Version: logstash 5.6.3
We have 2 date filters in our logstash config.
The first parses the timestamp field we matched in our logs. We want to have always the same timestamp format so we use date to do this.
Second date is used to set @timestamp to timestamp for each event, if we have a timestamp parsed. But this fails if we altered date with timestamp.
I created a little test case to reproduce the issue.
input { stdin {} }
filter {
grok {
match => ["message", "%{TIMESTAMP_ISO8601:timestamp} %{WORD}"]
}
# trying to fix timestamp parsing
date {
match => [ "timestamp", "ISO8601", "UNIX", "UNIX_MS", "TAI64N", "yyyy-MM-dd HH:mm:ss", "MMM dd YYYY HH:mm:ss", "YYYY/MM/dd HH:mm:ss", "dd/MMM/YYYY:HH:mm:ss Z" ]
target => "timestamp"
}
# if we have a valid timestamp, set is as @timestamp instead of parsed time of logstash
date {
match => [ "timestamp", "ISO8601"]
target => "@timestamp"

────

* _Problems to work on_:
1: Use the logstash report to answer these:
(a) Which version of logstash is listed?
(b) Which field does the grok filter match against?
(c) In the test case, what is the target of the date filter that matches only "ISO8601"?
2: In one to three sentences, explain why the first date filter in the logstash report is used on the timestamp field.
3: Does each statement below agree with the logstash report? Reply yes or no for each and quote the words that decide it.
(a) The logstash config contains three date filters.
(b) The test case takes its input from stdin.
(c) A little test case was made to reproduce the issue.

* _Data excerpt_:
────

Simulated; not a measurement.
{"formula": "Li2UN2", "space_group": "P-3m1", "property": "a calculation that gave no result", "of": {"calculation": "the dielectric response"}, "method": {"name": "the dielectric response, for the crystal as relaxed in r²SCAN", "program": "dft"}, "notes": ["Perturbation theory here doesn't take r²SCAN with spin. So this calculation moves atoms for the vibrations and the Born charges, and takes the electronic permittivity from HSE06, or failing that from PBEsol. It also repeats the whole in PBEsol, for comparison. But where the gap on the k-mesh is under 0.3 eV, it first relaxes the crystal again, with a U or in PBEsol, and in PBEsol perturbation theory gives everything.", "The remaining notes are on the crystal's structure and ground state.", "A partly filled 5f shell has several states in r²SCAN, and a calculation can end in one that is up to 0.1 eV per atom above the lowest, with another gap and another ranking of the magnetic orders. In our tests, r²SCAN's volumes for metals with moments on uranium ran from 4% too small to 7% too large. In our tests against measurement, r²SCAN bound U₂N₃ too strongly, by 0.12 to 0.15 eV per atom, though it had UN's formation energy right.", "Spin–orbit coupling, which is left out, splits the 5f bands of uranium, and DFT can miss strong correlation in them, so the real states at the Fermi level may be quite different.", "r²SCAN can give a metal moments that are too large, or that the real one lacks, and can choose the wrong order."], "caution": "The crystal's structure or ground state is in some doubt; see the notes after the results.", "structure": {"cell": {"a": 3.507, "c": 5.509}, "sites": [["Li", "2d", "1/3", "2/3", 0.3959], ["U", "1a", 0, 0, 0], ["N", "2d", "1/3", "2/3", 0.772]], "relaxed_in": "r²SCAN", "starting_structure": "a calculated one from the Materials Project"}, "ground_state": {"method": "r²SCAN", "program": "dft", "energy_above_hull_meV_per_atom": 42, "magnetic_order": "antiferromagnetic", "kind_of_order_is_decided_in_this_method": false}, "notes_on_the_results": {"notes": ["With an atom moved, the magnetic atoms' orbitals changed their filling, so the response couldn't be followed.", "The remaining notes are on the crystal's structure and ground state.", "The crystal's relaxation began in space group P-3 with 15 atoms in the primitive cell, and ended within 0.03 Å of the higher symmetry of space group P-3m1.", "The ground state's moments on uranium are the spins alone, without the orbital moments that spin–orbit coupling brings. The real moments on uranium, and their order, may be quite different, and in many such metals they vanish.", "The magnetic order is undecided, since the lowest states are too close to rank with confidence."]}, "run_times": {"this_calculation": ["r²SCAN+U single point, 9 runs (spin-polarised): from 13 s to 11 min (both of those: 30 atoms, 32 k-points) on 16 vCPUs (AMD EPYC), summing to 27 min.", "r²SCAN+U single point (30 atoms, 144 k-points, spin-polarised): 6.6 min on 32 vCPUs (AMD EPYC).", "r²SCAN+U search for the lowest filling of the orbitals, 2 runs (30 atoms, spin-polarised, light settings): 65 s (9 k-points) and 7.5 min (12 k-points) on 4 vCPUs (AMD EPYC).", "r²SCAN+U relaxation, 2 runs (30 atoms, spin-polarised): 25 min (60 k-points, 17 steps) and 31 min (75 k-points, 21 steps) on 16 vCPUs (AMD EPYC).", "r²SCAN+U relaxation (30 atoms, 108 k-points, spin-polarised, 2 steps): 8.1 min on 32 vCPUs (AMD EPYC).", "r²SCAN+U single point, with its SCF unconverged, 2 runs (30 atoms, spin-polarised): 1.7 min (32 k-points) and 6.9 min (144 k-points) on 16 vCPUs (AMD EPYC).", "r²SCAN+U relaxation, with its SCF unconverged (30 atoms, 108 k-points, spin-polarised): 4.2 min on 16 vCPUs (AMD EPYC).", "r²SCAN+U single point with band energies, 2 runs (10 atoms, 324 k-points, spin-polarised): 95 s (bands at 54 k-points) and 99 s (bands at 518 k-points) on 16 vCPUs (AMD EPYC).", "r²SCAN+U single point with Berry-phase polarisation (10 atoms, 484 k-points, spin-polarised): 2.2 min on 16 vCPUs (AMD EPYC).", "Together these used 36 vCPU-hours."]}}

────

* _Written responses_:
1:
(a) 5.6.3
(b) message
(c) @timestamp

2: The first date filter parses the timestamp field matched in the logs because the timestamp format should always be the same.

3:
(a) No: "We have 2 date filters in our logstash config."
(b) Yes: "input { stdin {} }"
(c) Yes: "I created a little test case to reproduce the issue."